Well over 1,000 ‘incidents’, mostly involving falling trees
More than 300,000 households and businesses were without power early this morning due to bad weather – mainly affecting the north – as tropical storm Kirk bowls across the country.
In a statement sent to Lusa, the EDP group company said that around 05:00 today, the effects of the storm began to cause major constraints on the electricity grid, most severely affecting the districts of Viana do Castelo, Braga, Porto and Aveiro and a more moderate impact in the districts of Viseu and Vila Real.
“We’re still experiencing a lot of disruption and at this point we can’t predict when it will be fully restored, something we’ll monitor and report on throughout the day,” the company said, adding that 800 operatives are mobilised on the ground.
The company says that at 7.30am around 250,000 customers were without power, at 8.30am around 400,000 customers and at 9.30am 314,000 customers.
E-Redes says it activated the Operational Crisis Action Plan at 21:00 on Tuesday, in close liaison with civil protection and other authorities.
E-Redes is the EDP group company responsible for operating low, medium and high voltage electricity distribution network in mainland Portugal.
As a result of the bad weather, particularly super strong winds (we’re talking ‘peak gusts of up to 140-150km/h’ in some places), the National Emergency and Civil Protection Authority (ANEPC) recorded 1,329 incidents between 6pm on Tuesday and 9am today, the vast majority of them falling trees.
Roads have been obstructed, train services affected, and in Vila Nova de Gaia a three-story block of apartments has been damaged by a falling crane, requiring the temporary re-housing of a family of four.
So far, miraculously, there have been no reports of people being injured.
Just as this report went up online, however, the river Vez, in Arcos de Valdevez, burst its banks and flooded the historic centre of Valeta, a car park and a hotel.
Local civil protection chief Olegário Gonçalves has told Lusa: “there are three bridges closed, two municipal pavilions flooded”, stressing this is “one of the worst floods (we have suffered) in recent years”.
According to meteorologists, conditions are expected to get worse, before they get better: this afternoon coastal yellow alerts move up a notch to orange, with warnings to people to keep away from the sea, particularly in the north, until the early hours of Friday.
Kirk is ‘moving on to France’, already causing damages in Spain. It began last week as a major hurricane, moving between Bermuda in the Caribbean to the Azores over the weekend. It even reached category 4 status on the Saffir Simpson Scale for a brief time, but is now essentially a ‘regular tropical storm’.

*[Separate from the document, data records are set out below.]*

{"compound": "HgZnSe2", "space_group": "P3m1", "method": "hybrid DFT (HSE06)", "theoretical smallest direct gap [eV]": 0.621}
{"compound": "CsKTeCl6", "space_group": "F-43m", "system": "+4.5% biaxial strain in the (111) plane", "method": "DFT (PBE)", "remark": "doubtful", "mean electron effective mass [electron masses]": 0.77}
{"compound": "BiCuSeO", "space_group": "P4/nmm, no. 129", "system": "16 GPa", "method": "B3LYP", "theoretical smallest direct gap [eV]": 2.355}
{"compound": "CuAu-I AlInAs₂", "method": "DFT (PBE)", "hole mass (harmonic mean over directions) [m_e]": 0.122}
{"compound": "Cd₂AsBr", "space_group": "R3m, no. 160", "system": "at the lattice parameters of Hg₂AsBr", "method": "DFT (PBE)", "theoretical band gap [eV]": 0.00}
{"compound": "fluorite-type AuGa₂", "method": "DFT (PBEsol)", "density of states within about 0.2 eV of the Fermi level [states/eV per atom]": 0.308, "mean Fermi velocity [10⁵ m/s]": 11.17, "shear modulus (Hill average) [GPa]": 18.73, "Young's modulus (Hill average) [GPa]": 52.41, "elastic constant C11 [GPa]": 102.0, "elastic constant C12 [GPa]": 79.03}
{"compound": "AlTaCo₆", "space_group": "P4/mmm, no. 123", "method": "EAM (force field)", "elastic constant C44 [GPa]": 80.54, "Poisson's ratio (Hill average)": 0.344, "longitudinal speed of sound in a polycrystal [km/s]": 5.119, "transverse speed of sound in a polycrystal [km/s]": 2.498, "elastic Debye temperature [K]": 360.9}
{"compound": "Tl₃NbS₂Se₂", "space_group": "Fmm2, no. 42", "method": "PET-MAD-S 1.6 (machine-learned potential)", "lowest optical phonon at the zone centre (negative if imaginary) [cm⁻¹]": 25.99}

Simulation summary

We ran PBEsol+D3(BJ) on TlLiKAs in R3m, rhombohedral and found that its bulk modulus is 27 GPa. When Mg2Hg2S3Te in R3m is calculated with MACE-MPA-0+D3(BJ) (machine-learned potential), the bulk modulus is 47 GPa. When Ca2AsH in P4/nmm, tetragonal is calculated with r2SCAN, the bulk modulus is 52 GPa. We ran HSE06 on RhPdP in P4/nmm (on the lattice of RhPdAs) and found that its bulk modulus is 100 GPa. When Pd2FeMn in I4/mmm, tetragonal is calculated with SevenNet-l3i5 (machine-learned potential) (remark: not the ground state), the bulk modulus is 164 GPa. We ran PBEsol on Mg2YTaO6 in R3 and found that its bulk modulus is 147 GPa. We ran MACE-MPA-0 (machine-learned potential) on Ga2In2PAsSb2 in Amm2, orthorhombic and found that its bulk modulus is 50 GPa. We ran r2SCAN on Sn2GaAu2 in Cmc2_1, orthorhombic and found that its bulk modulus is 71 GPa. When Sn3Ni2Co in P-3m1, trigonal is calculated with HSE06 (remark: doubtful: it relaxed to a cell whose proportions differ from the given one's by over 8%), the bulk modulus is 113 GPa. We ran rVV10 on Zr2I5Br in Amm2 and found that its bulk modulus is 17 GPa. When Ga3NbHf4 in I4/mmm, tetragonal is calculated with MACE-MPA-0 (machine-learned potential), the bulk modulus is 141 GPa. When Sb4TeSe3Cl4 in P3m1 is calculated with rVV10, the bulk modulus is 27 GPa.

Chartered meteorologist Lars Lowinski has told Euronews that it’s not clear how much damage Kirk will clock up as it pounds the western coast of Europe (meaning north and to a lesser extent central Portugal/ parts of Spain and France). “Very strong winds are likely to affect a large corridor from the Bay of Biscay coast to eastern France, northwest Switzerland and then southwest Germany later on Thursday,” he said.
For now, the south of Portugal has been barely affected.